After two and a half years, the House Benghazi Committee has ended their right-wing media endorsed attempt to blame Hillary Clinton and the Obama administration for the deaths of four Americans during the 2012 attack on a temporary diplomatic facility in Benghazi, Libya.
The House Select Committee on Benghazi was created in May 2014 “to form a 12-member committee to investigate the Obama administration’s handling of the 2012 attacks” after Fox News’ unrelenting coverage of the attack for two years despite a review by the U.S. Senate Select Committee on Intelligence, and an independent report by the State Department Accountability Review Board (ARB) found no wrongdoing by the administration.
Former Secretary of State Hillary Clinton became the focal point of conservative media smears when the committee revealed that Clinton had been using a private email server during her time at the State Department. Right-wing media relentlessly attacked Clinton on the private server, repeatedly claiming released emails revealed Benghazi “smoking gun[s].” They didn’t.. Adding to the political nature of the committee was admissions by Republicans that the purpose of the investigation was to damage the likely Democratic nominee for president, Hillary Clinton.
After more than two years and $7.8 million dollars, the House Benghazi Committee shutdown. USA Today reported that while the House Benghazi Committee “accused the government of incompetence at various levels … the [final] report did not single out wrongdoing by then secretary of state Hillary Clinton.” And while Republicans on the committee called the investigation and the report a “‘final, definitive accounting’” of the attack, Democrats “contended all along that the committee was a political effort to taint Clinton”:
WASHINGTON — The special congressional investigation into the 2012 terrorist attacks in Benghazi is officially over now that the panel filed its final report the day before the House adjourned for the year.
The Select Committee on Benghazi initially released its findings in June but remained in place for months afterward trying to declassify supporting documents like emails and interview transcripts for public release.
The final report, not including dissenting views from committee Democrats, clocks in at more than 322,000 words. It was added to the official House record without fanfare on Dec. 7 by Rep.
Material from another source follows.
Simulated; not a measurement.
{"formula": "AgPdIrO6", "space_group": "P-31c", "property": "magnetocrystalline anisotropy and orbital moments", "method": {"name": "r²SCAN with spin–orbit coupling, by second variation with a local stand-in for r²SCAN's exchange–correlation kernel in the spins' response", "program": "dft", "known_error": "On 20 ferromagnetic metals in our tests, given their measured structures and orders, it had the measured easy direction for 15 and the anisotropy constant within a factor of two for 10, but another order can reverse its sign."}, "notes": ["These values belong to the calculated collinear order, which may well not be the real one, and another order would have others.", "The finest k-mesh has 1,568 points, with 123 empty bands and a smearing of 0.1 eV.", "The remaining notes are on the crystal's structure and ground state.", "Without a U, r²SCAN can turn an insulating oxide or halide with moments into a metal.", "The magnetic orders were compared without spin–orbit coupling, which is strong on Ir, and can change which is lowest.", "r²SCAN can give a metal moments that are too large, or that the real one lacks, and can choose the wrong order."], "caution": "The crystal's structure or ground state is in some doubt; see the notes after the results.", "values": {"anisotropy_constant_MJ_per_m3": null}, "structure": {"cell": {"a": 5.172, "c": 9.217}, "sites": [["Ag", "2b", 0, 0, 0], ["Pd", "2c", "1/3", "2/3", 0.25], ["Ir", "2d", "2/3", "1/3", 0.25], ["O", "12i", 0.01, 0.3733, 0.6348]], "relaxed_in": "r²SCAN", "starting_structure": "a calculated one from the Alexandria database"}, "ground_state": {"method": "r²SCAN", "program": "dft", "energy_above_hull_meV_per_atom": 72, "magnetic_order": "ferromagnetic", "kind_of_order_is_decided_in_this_method": false}, "notes_on_the_results": {"notes": ["None of the figures below is given as a value, since it is an oxide or a halide that comes out as a metal, which is often false and then spoils the anisotropy.", "Spin–orbit coupling is added to the collinear state by second variation. In r²SCAN the spin moments within atomic spheres are Ag −0.06, Pd 0.04, Ir 0.72, O 0.13 μB. The net spin moment gives μ₀M = 0.21 T.", "The easy axis comes out as c. Spins at right angles to it, along [1 −1 0], cost 19.08 meV per magnetic atom more, so K = 28.63 MJ/m³, to within about 1.10 from the k-points and their smearing.", "Orbital moments within atomic spheres, in second variation, with the spins along c and then along [1 −1 0], and positive where parallel to the atom's spin: Ag 0.012 and −0.004; Pd 0.011 and 0.006; Ir −0.019 and −0.005; O 0.005 and 0.004 μB.", "The remaining notes are on the crystal's structure and ground state.", "The magnetic order is undecided, since the lowest states are too close to rank with confidence."]}, "run_times": {"this_property": ["r²SCAN single point with force-theorem magnetic anisotropy, 2 runs (18 atoms, 196 k-points, spin-polarised): 64 s and 68 s (1,568-point k-mesh for the non-self-consistent bands) on 16 vCPUs.", "pymatgen, Ewald sums of magnetic dipoles: 2 s on 4 vCPUs (AMD EPYC).", "Together these used 35 vCPU-minutes."]}}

Trey Gowdy, R-S.C., the panel’s chairman.
The panel, which spent more than $7.8 million over two and a half years, disbanded at the end of the 114th Congress, before a new Congress begins in January.
Democrats contended all along that the committee was a political effort to taint Clinton, an allegation that got some traction when House Majority Leader Kevin McCarthy, R-Calif., told Fox News that because of the committee, “her numbers are dropping.”
The panel’s top Democrat, Rep. Elijah Cummings of Maryland, said Monday that the final report was a “desperate rehash.”
“Republicans voted on this partisan report five months ago, but delayed filing it and completing the committee until after the election,” Cummings said. “Republicans promised a process that was fair and bipartisan, but the American people got exactly the opposite.”